While macro trajectory might not be controlled, what can be controlled is the method, scope, and extent of applications of these technologies, broadly the social consequences of the technological trajectory. Humanity is driven by production and progress in knowledge that it causes, but the choice of how to steer these achievements in any historical moment is contingent. Those are the concrete choices about where, how fast, and for whose benefit a technology is deployed. I will build on the author’s claim that those are the specifics that can lead to drastically different outcomes*.*
The mechanists’ premise hinges on the assumption that striving for economic advantage, as the primary goal of society, is beyond our control. The extent of humanity’s capabilities to influence society itself is conditioned by the mode of production. If production is the driving factor, the mode of production is the constraint. How it is being produced, who benefits from it, and for which purpose it is made are the fundamental questions that should be asked. It is then evident that what rips the agency from the majority of the people is inequality in their ownership and control of these technologies, and by extension, the inequality of power. The author is correct in pointing out that a handful of people in a handful of circumstances do have an outsized influence on humanity.

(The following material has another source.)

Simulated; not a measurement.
{"formula": "Ga2O3", "space_group": "C2/m", "property": "a dopant's or impurity's charge states, levels and formation energy", "of": {"defect": "Y on Ga's site", "site": ["Ga", "4i", 0.3413, 0, 0.1856]}, "series": ["Guests on Ga's site in Ga2O3 (C2/m)", "Y on Ga's site in different crystals"], "results": {"r²SCAN": {"method": {"name": "r²SCAN supercell at one k-point, searched from several starting structures in PBEsol, corrected for its size, and set against HSE06's band edges, with the energies of the states that are stable or nearly so from a larger supercell of 160 atoms", "program": "VASP 6.6.1 for the supercells and the alignment of the band edges, and our DFT code for the host's permittivities, gap in HSE06 and competing phases, with our own scripts for the search, the relaxations and the size correction", "known_error": "As it's run here, against 16 measured levels of s and p elements on a site (12 in Si or Ge), this method was 0.09 eV off on average, or 7% of the gap (34% at worst), where guessing mid-gap is 31% off. That passed our mark. It gave no value for 2 more. The tests of the method as it's run here weren't blind: the calculation, and our rules for which values count, were refined after results on those cases had been seen, though nothing was fitted to them. Formation energies were checked only for 8 interstitial 3d metals in Si, and were 0.43 eV (16%) from measured ones on average, and mostly too low.", "formation_energies": "They are VASP's, all lowered by 0.03 eV, which is our DFT code's difference from it on single points at a charge of 0, each with its own elements. That is because VASP's PAW files here are lighter."}, "values": {"host_band_gap_in_HSE06_eV": 4.2, "stable_charges": [0], "transition_levels": [], "formation_energy_with_fermi_level_at_valence_band_top_eV": {"0": 1.39}, "formation_energy_with_fermi_level_in_mid_gap_eV": 1.39, "growth_for_these_energies": {"favours_the_defect": "most", "chemical_potentials_from_elements_at_0_K_eV": {"Y": -5.07, "Ga": -0.17}, "in_equilibrium_with": ["solid Y₃Ga₅O₁₂ from the Materials Project"]}}, "bader_charges": {"method": "Bader's partition of r²SCAN's density in our DFT code, on VASP's structures and spins, in units of e. They are usually much smaller than formal charges.", "by_the_cell's_charge": {"0": {"guest": 2.24, "atom_that_it_replaces": 2.03, "nearest_neighbours": [{"element": "O", "count": 6, "mean_charge": -1.36, "in_the_perfect_crystal": -1.33}]}}}, "second_code": {"method": "Our DFT code repeated the stable states in r²SCAN as single points on VASP's structures and spins, with its own PAW files and its own energies of the elements. It then searched each for a lower electronic state, with the spin free and the atoms held. The structures, the band edges, any change in a larger supercell and any hydrogen-like estimate are taken from the first calculation, so those aren't checked. For a localised carrier only the closed shell at its structure was repeated, since its energy is taken from that.", "formation_energy_from_the_elements_in_mid_gap": {"VASP_eV": -3.48, "dft_eV": -3.5, "difference_as_percent": -0.7}, "search_by_charge": {"0": "It found no state more than 0.05 eV lower."}}}, "HSE06": {"method": {"name": "HSE06 supercell at one k-point, with the atoms relaxed from where r²SCAN left them after a search in PBEsol, and corrected for its size, with r²SCAN's changes of energy in a larger supercell of 160 atoms", "program": "Our DFT code, after the semilocal runs in VASP 6.6.1, with our own scripts for the search, the relaxations and the size correction", "known_error": "As it's run here, against 18 measured levels of s and p elements on a site (13 in Si or Ge), this method was 0.08 eV off on average, or 9% of the gap (36% at worst), and mostly too high, where guessing mid-gap is 32% off. That passed our mark. The tests of the method as it's run here weren't blind: the calculation, and our rules for which values count, were refined after results on those cases had been seen, though nothing was fitted to them."}, "values": {"host_band_gap_eV": 4.22, "stable_charges": null, "transition_levels": [{"charges": "+1/0", "above_valence_band_eV": null, "below_conduction_band_eV": null}]}}, "DD-RSH-CAM": {"method": {"name": "DD-RSH-CAM supercell at one k-point, with the atoms relaxed from where r²SCAN left them after a search in PBEsol, and corrected for its size, with r²SCAN's changes of energy in a larger supercell of 160 atoms", "program": "Our DFT code, after the semilocal runs in VASP 6.6.1, with our own scripts for the search, the relaxations and the size correction", "known_error": "As it's run here, against 16 measured levels of s and p elements on a site (13 in Si or Ge), this method was 0.10 eV off on average, or 10% of the gap (42% at worst), and mostly too high, where guessing mid-gap is 31% off. That passed our mark. It gave no value for 2 more. The tests of the method as it's run here weren't blind: the calculation, and our rules for which values count, were refined after results on those cases had been seen, though nothing was fitted to them."}, "values": {"host_band_gap_eV": 5.74, "stable_charges": null, "transition_levels": [{"charges": "+2/+1", "above_valence_band_eV": null, "below_conduction_band_eV": null}, {"charges": "+1/0", "above_valence_band_eV": null, "below_conduction_band_eV": null}]}}}, "agreement": "This defect has settled charges or levels only in r²SCAN, so no other functional confirms them.", "formation_energy_from_the_elements_in_mid_gap": {"about": "The guest comes from its element at 0 K, and any atom that it replaces returns to its own, so no compound limits their chemical potentials. The Fermi level is in the middle of HSE06's gap, and each method has its own lowest charge there. The elements have r²SCAN's structures and magnetic orders in each method, but for weak moments and moves worth under 0.05 eV, and any change that r²SCAN found in a larger supercell is added in each. Unless it's noted otherwise, the r²SCAN and rev-vdW-DF2 values are VASP's, shifted by our DFT code's difference from it on single points in r²SCAN. The HSE06 value comes from the same code and supercells as its levels, with no dispersion forces. The rev-vdW-DF2 value comes from single points in VASP on r²SCAN's structures and spins, at each charge within 0.5 eV of the lowest in r²SCAN. HSE06's and rev-vdW-DF2's formation energies haven't been checked against measurements. HSE06's value rests on elemental Y, and a hybrid is poorly suited to a metal with partly filled d bands.", "r²SCAN": {"program": "VASP, shifted towards our DFT code", "charge": 0, "energy_eV": -3.5}, "HSE06": {"program": "our DFT code", "charge": 0, "energy_eV": -3.52, "by_charge_with_fermi_level_at_valence_band_top_eV": {"0": -3.52}}, "rev-vdW-DF2": {"program": "VASP, shifted towards our DFT code", "charge": 0, "energy_eV": -3.35}, "agreement": {"on_the_sign": "they agree", "spread_eV": 0.17, "spread_as_percent_of_the_mean_size": 5}}, "explaining_quantities": {"about": "These are for the first supercell, and the charges that came out stable, except those whose energy is only an estimate. Each functional relaxes from the last one's structure, and stops once it's predicted to gain under 8 meV more, so distances may be a few hundredths of an Å off its own minimum, or still the last one's. One k-point can split bonds that should be equal, by as much as 6% for a soft centre in a narrow gap, and so a splitting of that size doesn't show a real distortion. A guest's move off its site may be false too. Of 364 states in cubic crystals that ended on their sites in r²SCAN in two other supercells, one with four k-points, 33 lie over 0.1 Å off in a cell like this one, and three by 0.3 to 0.9 Å. Orbitals are Kohn–Sham ones at the supercell's one k-point, which misses the band edges, and count from that functional's own valence-band top with no correction for the cell's charge, so they aren't transition levels. The nearest atoms needn't all be bonded.", "host_band_edges_on_r²SCAN's_structure_with_the_mean_potentials_aligned": {"r²SCAN": {"valence_band_top_eV": 0.0, "conduction_band_bottom_eV": 3.0}, "HSE06": {"valence_band_top_eV": -0.86, "conduction_band_bottom_eV": 3.34}}, "host_static_permittivity_in_r²SCAN_principal_values": [10.1, 10.5, 12.4], "r²SCAN": {"moments_and_shares": "within VASP's atomic spheres", "nearest_atoms_of_the_replaced_atom_Å": {"O": [1.94, 1.95, 1.95, 2.01, 2.07, 2.07]}, "by_charge": {"+1":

The introduction of AI automation technologies offers tremendous benefits for businesses, including reducing expenses by automating tasks, followed by firing workers and forestalling workers’ discontent and strikes by laying them off. Unionized workers are rightfully protesting against employers denying them their only means of sustenance. The automation isn’t the culprit itself; everyone would benefit from doing less unwanted work and augmenting their labour. The crux of the matter is that in the current mode of production, automation makes workers’ labour force increasingly redundant to the market, causing even more wealth to be siphoned upwards. The higher concentration of ownership exacerbates the shift of wealth from labour to capital as automation advances.
I have outlined that humanity is driven by the objective laws that necessitate it to produce and reproduce itself. Technological advance is a march towards better knowledge of the world, serving the reproduction of humanity in a general sense. Autonomous agents are the continuation of the progress in the field of computing, which, like any other scientific and engineering field, serves the purpose of knowledge and making our lives better, empowered by this knowledge. Mechanists are right in that the transformative technologies will be developed anyway. Humanity will inevitably come to autonomy, unless it is destroyed or rolled back into the Stone Age in the fallout of a world cataclysm.
Automation is inevitable, but the distribution of its consequences is not. Any technology primarily serves the interests of the owners and investors. Society is fundamentally split at its level between people, or rather classes, with different economic incentives. What remains as our “only real choice”, to quote the mechanists, is not to hasten technological progress, but to consider the power and class inequality relations present in society and to take steps towards humanity taking full material ownership and control over the technologies it produces. History will advance regardless, but who commands its fruits — that remains entirely within our hands.